> **ASSIGNMENT**: Report every line of the records beneath this task that holds the string "PBEsol".

> **Collected data entries**:
····················
Relaxed structures: Zn5Se4Te

Biaxial strain was applied to Zn5Se4Te in the (100) plane. Positive strain is tensile. Indices refer to the conventional cell of the ordered crystal (I-4m2). The atoms and the rest of the lattice relaxed, so that the only stress is the imposed one.

Zn5Se4Te (I-4m2), relaxed in HSE06:
{"group": "I-4m2", "cell": {"a": 4.1, "c": 28.884}, "sites": [["Se", "4f", 0, 0.5, 0.0484], ["Se", "4f", 0, 0.5, 0.6452], ["Te", "2c", 0, 0.5, 0.25], ["Zn", "2a", 0, 0, 0], ["Zn", "4e", 0, 0, 0.1938], ["Zn", "4e", 0, 0, 0.4033]]}

Zn5Se4Te (I-4m2), relaxed in r2SCAN+D4:
{"group": "I-4m2", "cell": {"a": 4.063, "c": 28.553}, "sites": [["Se", "4f", 0, 0.5, 0.0483], ["Se", "4f", 0, 0.5, 0.6451], ["Te", "2c", 0, 0.5, 0.25], ["Zn", "2a", 0, 0, 0], ["Zn", "4e", 0, 0, 0.1937], ["Zn", "4e", 0, 0, 0.4034]]}

Zn5Se4Te (I-4m2), relaxed in HSEsol:
{"group": "I-4m2", "cell": {"a": 4.052, "c": 28.516}, "sites": [["Se", "4f", 0, 0.5, 0.0484], ["Se", "4f", 0, 0.5, 0.6452], ["Te", "2c", 0, 0.5, 0.25], ["Zn", "2a", 0, 0, 0], ["Zn", "4e", 0, 0, 0.1937], ["Zn", "4e", 0, 0, 0.4033]]}

Zn5Se4Te (I-4m2), -2% biaxial strain in the (100) plane, relaxed in HSE06:
{"group": "Imm2", "cell": {"a": 4.018, "b": 4.163, "c": 28.307}, "sites": [["Se", "2a", 0, 0, 0.1457], ["Se", "2a", 0, 0, 0.3556], ["Se", "2a", 0, 0, 0.549], ["Se", "2a", 0, 0, 0.9523], ["Te", "2a", 0, 0, 0.7506], ["Zn", "2b", 0, 0.5, 0.1929], ["Zn", "2b", 0, 0.5, 0.4028], ["Zn", "2b", 0, 0.5, 0.596], ["Zn", "2b", 0, 0.5, 0.8057], ["Zn", "2b", 0, 0.5, 0.9994]]}

Zn5Se4Te (I-4m2), -2% biaxial strain in the (100) plane, relaxed in PBEsol:
{"group": "Imm2", "cell": {"a": 3.973, "b": 4.119, "c": 27.923}, "sites": [["Se", "2a", 0, 0, 0.1457], ["Se", "2a", 0, 0, 0.3556], ["Se", "2a", 0, 0, 0.549], ["Se", "2a", 0, 0, 0.9524], ["Te", "2a", 0, 0, 0.7507], ["Zn", "2b", 0, 0.5, 0.1928], ["Zn", "2b", 0, 0.5, 0.4027], ["Zn", "2b", 0, 0.5, 0.5959], ["Zn", "2b", 0, 0.5, 0.8057], ["Zn", "2b", 0, 0.5, 0.9993]]}

Zn5Se4Te (I-4m2), -2% biaxial strain in the (100) plane, relaxed in r2SCAN:
{"group": "Imm2", "cell": {"a": 3.997, "b": 4.142, "c": 28.097}, "sites": [["Se", "2b", 0, 0.5, 0.1456], ["Se", "2b", 0, 0.5, 0.3557], ["Se", "2b", 0, 0.5, 0.549], ["Se", "2b", 0, 0.5, 0.9524], ["Te", "2b", 0, 0.5, 0.7506], ["Zn", "2a", 0, 0, 0.1928], ["Zn", "2a", 0, 0, 0.4028], ["Zn", "2a", 0, 0, 0.5959], ["Zn", "2a", 0, 0, 0.8058], ["Zn", "2a", 0, 0, 0.9994]]}

Zn5Se4Te (I-4m2), -2% biaxial strain in the (100) plane, relaxed in r2SCAN+D4:
{"group": "Imm2", "cell": {"a": 3.982, "b": 4.127, "c": 27.983}, "sites": [["Se", "2b", 0, 0.5, 0.1456], ["Se", "2b", 0, 0.5, 0.3558], ["Se", "2b", 0, 0.5, 0.549], ["Se", "2b", 0, 0.5, 0.9524], ["Te", "2b", 0, 0.5, 0.7507], ["Zn", "2a", 0, 0, 0.1928], ["Zn", "2a", 0, 0, 0.4028], ["Zn", "2a", 0, 0, 0.5959], ["Zn", "2a", 0, 0, 0.8058], ["Zn", "2a", 0, 0, 0.9993]]}

Zn5Se4Te (I-4m2), -2% biaxial strain in the (100) plane, relaxed in HSEsol:
{"group": "Imm2", "cell": {"a": 3.971, "b": 4.116, "c": 27.947}, "sites": [["Se", "2a", 0, 0, 0.1457], ["Se", "2a", 0, 0, 0.3557], ["Se", "2a", 0, 0, 0.549], ["Se", "2a", 0, 0, 0.9524], ["Te", "2a", 0, 0, 0.7507], ["Zn", "2b", 0, 0.5, 0.1928], ["Zn", "2b", 0, 0.5, 0.4027], ["Zn", "2b", 0, 0.5, 0.596], ["Zn", "2b", 0, 0.5, 0.8058], ["Zn", "2b", 0, 0.5, 0.9993]]}

Zn5Se4Te (I-4m2), -1% biaxial strain in the (100) plane, relaxed in HSE06:
{"group": "Imm2", "cell": {"a": 4.059, "b": 4.13, "c": 28.596}, "sites": [["Se", "2a", 0, 0, 0.1454], ["Se", "2a", 0, 0, 0.3552], ["Se", "2a", 0, 0, 0.5487], ["Se", "2a", 0, 0, 0.952], ["Te", "2a", 0, 0, 0.7503], ["Zn", "2b", 0, 0.5, 0.1934], ["Zn", "2b", 0, 0.5, 0.403], ["Zn", "2b", 0, 0.5, 0.5964], ["Zn", "2b", 0, 0.5, 0.806], ["Zn", "2b", 0, 0.5, 0.9997]]}

Zn5Se4Te (I-4m2), -1% biaxial strain in the (100) plane, relaxed in PBEsol:
{"group": "Imm2", "cell": {"a": 4.013, "b": 4.085, "c": 28.208}, "sites": [["Se", "2b", 0, 0.5, 0.1454], ["Se", "2b", 0, 0.5, 0.3552], ["Se", "2b", 0, 0.5, 0.5487], ["Se", "2b", 0, 0.5, 0.952], ["Te", "2b", 0, 0.5, 0.7503], ["Zn", "2a", 0, 0, 0.1933], ["Zn", "2a", 0, 0, 0.403], ["Zn", "2a", 0, 0, 0.5963], ["Zn", "2a", 0, 0, 0.806], ["Zn", "2a", 0, 0, 0.9997]]}

Zn5Se4Te (I-4m2), -1% biaxial strain in the (100) plane, relaxed in r2SCAN:
{"group": "Imm2", "cell": {"a": 4.038, "b": 4.109, "c": 28.384}, "sites": [["Se", "2a", 0, 0, 0.1453], ["Se", "2a", 0, 0, 0.3553], ["Se", "2a", 0, 0, 0.5486], ["Se", "2a", 0, 0, 0.952], ["Te", "2a", 0, 0, 0.7503], ["Zn", "2b", 0, 0.5, 0.1933], ["Zn", "2b", 0, 0.5, 0.4031], ["Zn", "2b", 0, 0.5, 0.5963], ["Zn", "2b", 0, 0.5, 0.8061], ["Zn", "2b", 0, 0.5, 0.9997]]}

Zn5Se4Te (I-4m2), -1% biaxial strain in the (100) plane, relaxed in r2SCAN+D4:
{"group": "Imm2", "cell": {"a": 4.023, "b": 4.094, "c": 28.268}, "sites": [["Se", "2b", 0, 0.5, 0.1453], ["Se", "2b", 0, 0.5, 0.3553], ["Se", "2b", 0, 0.5, 0.5486], ["Se", "2b", 0, 0.5, 0.952], ["Te", "2b", 0, 0.5, 0.7503], ["Zn", "2a", 0, 0, 0.1932], ["Zn", "2a", 0, 0, 0.4031], ["Zn", "2a", 0, 0, 0.5963], ["Zn", "2a", 0, 0, 0.8061], ["Zn", "2a", 0, 0, 0.9997]]}

Zn5Se4Te (I-4m2), -1% biaxial strain in the (100) plane, relaxed in HSEsol:
{"group": "Imm2", "cell": {"a": 4.011, "b": 4.083, "c": 28.233}, "sites": [["Se", "2b", 0, 0.5, 0.1454], ["Se", "2b", 0, 0.5, 0.3552], ["Se", "2b", 0, 0.5, 0.5487], ["Se", "2b", 0, 0.5, 0.952], ["Te", "2b", 0, 0.5, 0.7503], ["Zn", "2a", 0, 0, 0.1933], ["Zn", "2a", 0, 0, 0.403], ["Zn", "2a", 0, 0, 0.5963], ["Zn", "2a", 0, 0, 0.806], ["Zn", "2a", 0, 0, 0.9997]]}

Zn5Se4Te (I-4m2), +1% biaxial strain in the (100) plane, relaxed in HSE06:
{"group": "Imm2", "cell": {"a": 4.072, "b": 4.141, "c": 29.174}, "sites": [["Se", "2a", 0, 0, 0.1455], ["Se", "2a", 0, 0, 0.355], ["Se", "2a", 0, 0, 0.5487], ["Se", "2a", 0, 0, 0.9519], ["Te", "2a", 0, 0, 0.7503], ["Zn", "2b", 0, 0.5, 0.1936], ["Zn", "2b", 0, 0.5, 0.403], ["Zn", "2b", 0, 0.5, 0.5965], ["Zn", "2b", 0, 0.5, 0.8059], ["Zn", "2b", 0, 0.5, 0.9998]]}

Zn5Se4Te (I-4m2), +1% biaxial strain in the (100) plane, relaxed in PBEsol:
{"group": "Imm2", "cell": {"a": 4.025, "b": 4.094, "c": 28.778}, "sites": [["Se", "2b", 0, 0.5, 0.1455], ["Se", "2b", 0, 0.5, 0.355], ["Se", "2b", 0, 0.5, 0.5487], ["Se", "2b", 0, 0.5, 0.9519], ["Te", "2b", 0, 0.5, 0.7503], ["Zn", "2a", 0, 0, 0.1935], ["Zn", "2a", 0, 0, 0.403], ["Zn", "2a", 0, 0, 0.5965], ["Zn", "2a", 0, 0, 0.8059], ["Zn", "2a", 0, 0, 0.9997]]}

Zn5Se4Te (I-4m2), +1% biaxial strain in the (100) plane, relaxed in r2SCAN:
{"group": "Imm2", "cell": {"a": 4.051, "b": 4.12, "c": 28.957}, "sites": [["Se", "2b", 0, 0.5, 0.1454], ["Se", "2b", 0, 0.5, 0.3551], ["Se", "2b", 0, 0.5, 0.5486], ["Se", "2b", 0, 0.5, 0.9519], ["Te", "2b", 0, 0.5, 0.7503], ["Zn", "2a", 0, 0, 0.1935], ["Zn", "2a", 0, 0, 0.4031], ["Zn", "2a", 0, 0, 0.5964], ["Zn", "2a", 0, 0, 0.8059], ["Zn", "2a", 0, 0, 0.9997]]}

Zn5Se4Te (I-4m2), +1% biaxial strain in the (100) plane, relaxed in r2SCAN+D4:
{"group": "Imm2", "cell": {"a": 4.035, "b": 4.104, "c": 28.84}, "sites": [["Se", "2a", 0, 0, 0.1454], ["Se", "2a", 0, 0, 0.3552], ["Se", "2a", 0, 0, 0.5486], ["Se", "2a", 0, 0, 0.9519], ["Te", "2a", 0, 0, 0.7503], ["Zn", "2b", 0, 0.5, 0.1934], ["Zn", "2b", 0, 0.5, 0.4031], ["Zn", "2b", 0, 0.5, 0.5964], ["Zn", "2b", 0, 0.5, 0.806], ["Zn", "2b", 0, 0.5, 0.9997]]}

Zn5Se4Te (I-4m2), +1% biaxial strain in the (100) plane, relaxed in HSEsol:
{"group": "Imm2", "cell": {"a": 4.022, "b": 4.092, "c": 28.803}, "sites": [["Se", "2a", 0, 0, 0.1455], ["Se", "2a", 0, 0, 0.3551], ["Se", "2a", 0, 0, 0.5487], ["Se", "2a", 0, 0, 0.9519], ["Te", "2a", 0, 0, 0.7503], ["Zn", "2b", 0, 0.5, 0.1935], ["Zn", "2b", 0, 0.5, 0.403], ["Zn", "2b", 0, 0.5, 0.5965], ["Zn", "2b", 0, 0.5, 0.8059], ["Zn", "2b", 0, 0.5, 0.9997]]}

Zn5Se4Te (I-4m2), +2% biaxial strain in the (100) plane, relaxed in HSE06:
{"group": "Imm2", "cell": {"a": 4.046, "b": 4.182, "c": 29.462}, "sites": [["Se", "2a", 0, 0, 0.1458], ["Se", "2a", 0, 0, 0.3551], ["Se", "2a", 0, 0, 0.5489], ["Se", "2a", 0, 0, 0.9521], ["Te", "2a", 0, 0, 0.7505], ["Zn", "2b", 0, 0.5, 0.1934], ["Zn", "2b", 0, 0.5, 0.4027], ["Zn", "2b", 0, 0.5, 0.5963], ["Zn", "2b", 0, 0.5, 0.8055], ["Zn", "2b", 0, 0.5, 0.9995]]}

Zn5Se4Te (I-4m2), +2% biaxial strain in the (100) plane, relaxed in PBEsol:
{"group": "Imm2", "cell": {"a": 3.998, "b": 4.135, "c": 29.062}, "sites": [["Se", "2b", 0, 0.5, 0.1458], ["Se", "2b", 0, 0.5, 0.3552], ["Se", "2b", 0, 0.5, 0.5489], ["Se", "2b", 0, 0.5, 0.9521], ["Te", "2b", 0, 0.5, 0.7506], ["Zn", "2a", 0, 0, 0.1933], ["Zn", "2a", 0, 0, 0.4027], ["Zn", "2a", 0, 0, 0.5963], ["Zn", "2a", 0, 0, 0.8055], ["Zn", "2a", 0, 0, 0.9995]]}

Zn5Se4Te (I-4m2), +2% biaxial strain in the (100) plane, relaxed in r2SCAN:
{"group": "Imm2", "cell": {"a": 4.025, "b": 4.16, "c": 29.244}, "sites": [["Se", "2a", 0, 0, 0.1457], ["Se", "2a", 0, 0, 0.3553], ["Se", "2a", 0, 0, 0.5489], ["Se", "2a", 0, 0, 0.9521], ["Te", "2a", 0, 0, 0.7505], ["Zn", "2b", 0, 0.5, 0.1933], ["Zn", "2b", 0, 0.5, 0.4028], ["Zn", "2b", 0, 0.5, 0.5963], ["Zn", "2b", 0, 0.5, 0.8056], ["Zn", "2b", 0, 0.5, 0.9995]]}

Zn5Se4Te (I-4m2), +2% biaxial strain in the (100) plane, relaxed in r2SCAN+D4:
{"group": "Imm2", "cell": {"a": 4.008, "b": 4.145, "c": 29.125}, "sites": [["Se", "2b", 0, 0.5, 0.1457], ["Se", "2b", 0, 0.5, 0.3553], ["Se", "2b", 0, 0.5, 0.5489], ["Se", "2b", 0, 0.5, 0.9522], ["Te", "2b", 0, 0.5, 0.7505], ["Zn", "2a", 0, 0, 0.1933], ["Zn", "2a", 0, 0, 0.4028], ["Zn", "2a", 0, 0, 0.5962], ["Zn", "2a", 0, 0, 0.8056], ["Zn", "2a", 0, 0, 0.9995]]}

Zn5Se4Te (I-4m2), +2% biaxial strain in the (100) plane, relaxed in HSEsol:
{"group": "Imm2", "cell": {"a": 3.996, "b": 4.133, "c": 29.088}, "sites": [["Se", "2a", 0, 0, 0.1458], ["Se", "2a", 0, 0, 0.3552], ["Se", "2a", 0, 0, 0.5489], ["Se", "2a", 0, 0, 0.9521], ["Te", "2a", 0, 0, 0.7505], ["Zn", "2b", 0, 0.5, 0.1933], ["Zn", "2b", 0, 0.5, 0.4027], ["Zn", "2b", 0, 0.5, 0.5963], ["Zn", "2b", 0, 0.5, 0.8056], ["Zn", "2b", 0, 0.5, 0.9995]]}

Zn5Se4Te (I-4m2), +2% biaxial strain in the (100) plane, other dimensions held, relaxed in HSE06:
{"group": "Imm2", "cell": {"a": 4.1, "b": 4.182, "c": 29.462}, "sites": [["Se", "2b", 0, 0.5, 0.1456], ["Se", "2b", 0, 0.5, 0.355], ["Se", "2b", 0, 0.5, 0.5487], ["Se", "2b", 0, 0.5, 0.9519], ["Te", "2b", 0, 0.5, 0.7503], ["Zn", "2a", 0, 0, 0.1937], ["Zn", "2a", 0, 0, 0.403], ["Zn", "2a", 0, 0, 0.5965], ["Zn", "2a", 0, 0, 0.8058], ["Zn", "2a", 0, 0, 0.9997]]}

Zn5Se4Te (I-4m2), +2% biaxial strain in the (100) plane, other dimensions held, relaxed in PBEsol:
{"group": "Imm2", "cell": {"a": 4.054, "b": 4.135, "c": 29.062}, "sites": [["Se", "2a", 0, 0, 0.1456], ["Se", "2a", 0, 0, 0.355], ["Se", "2a", 0, 0, 0.5487], ["Se", "2a", 0, 0, 0.9519], ["Te", "2a", 0, 0, 0.7503], ["Zn", "2b", 0, 0.5, 0.1936], ["Zn", "2b", 0, 0.5, 0.4029], ["Zn", "2b", 0, 0.5, 0.5965], ["Zn", "2b", 0, 0.5, 0.8058], ["Zn", "2b", 0, 0.5, 0.9997]]}

Zn5Se4Te (I-4m2), +2% biaxial strain in the (100) plane, other dimensions held, relaxed in r2SCAN:
{"group": "Imm2", "cell": {"a": 4.079, "b": 4.16, "c": 29.244}, "sites": [["Se", "2b", 0, 0.5, 0.1455], ["Se", "2b", 0, 0.5, 0.3551], ["Se", "2b", 0, 0.5, 0.5486], ["Se", "2b", 0, 0.5, 0.9519], ["Te", "2b", 0, 0.5, 0.7503], ["Zn", "2a", 0, 0, 0.1936], ["Zn", "2a", 0, 0, 0.403], ["Zn", "2a", 0, 0, 0.5964], ["Zn", "2a", 0, 0, 0.8058], ["Zn", "2a", 0, 0, 0.9997]]}

Zn5Se4Te (I-4m2), +2% biaxial strain in the (100) plane, other dimensions held, relaxed in r2SCAN+D4:
{"group": "Imm2", "cell": {"a": 4.064, "b": 4.145, "c": 29.125}, "sites": [["Se", "2b", 0, 0.5, 0.1454], ["Se", "2b", 0, 0.5, 0.3551], ["Se", "2b", 0, 0.5, 0.5487], ["Se", "2b", 0, 0.5, 0.9519], ["Te", "2b", 0, 0.5, 0.7503], ["Zn", "2a", 0, 0, 0.1935], ["Zn", "2a", 0, 0, 0.403], ["Zn", "2a", 0, 0, 0.5964], ["Zn", "2a", 0, 0, 0.8059], ["Zn", "2a", 0, 0, 0.9997]]}

Zn5Se4Te (I-4m2), +2% biaxial strain in the (100) plane, other dimensions held, relaxed in HSEsol:
{"group": "Imm2", "cell": {"a": 4.052, "b": 4.133, "c": 29.088}, "sites": [["Se", "2a", 0, 0, 0.1456], ["Se", "2a", 0, 0, 0.355], ["Se", "2a", 0, 0, 0.5487], ["Se", "2a", 0, 0, 0.9519], ["Te", "2a", 0, 0, 0.7503], ["Zn", "2b", 0, 0.5, 0.1936], ["Zn", "2b", 0, 0.5, 0.403], ["Zn", "2b", 0, 0.5, 0.5965], ["Zn", "2b", 0, 0.5, 0.8058], ["Zn", "2b", 0, 0.5, 0.9997]]}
····················
> **TASK SOLUTION**:
Zn5Se4Te (I-4m2), -2% biaxial strain in the (100) plane, relaxed in PBEsol:
Zn5Se4Te (I-4m2), -1% biaxial strain in the (100) plane, relaxed in PBEsol:
Zn5Se4Te (I-4m2), +1% biaxial strain in the (100) plane, relaxed in PBEsol:
Zn5Se4Te (I-4m2), +2% biaxial strain in the (100) plane, relaxed in PBEsol:
Zn5Se4Te (I-4m2), +2% biaxial strain in the (100) plane, other dimensions held, relaxed in PBEsol:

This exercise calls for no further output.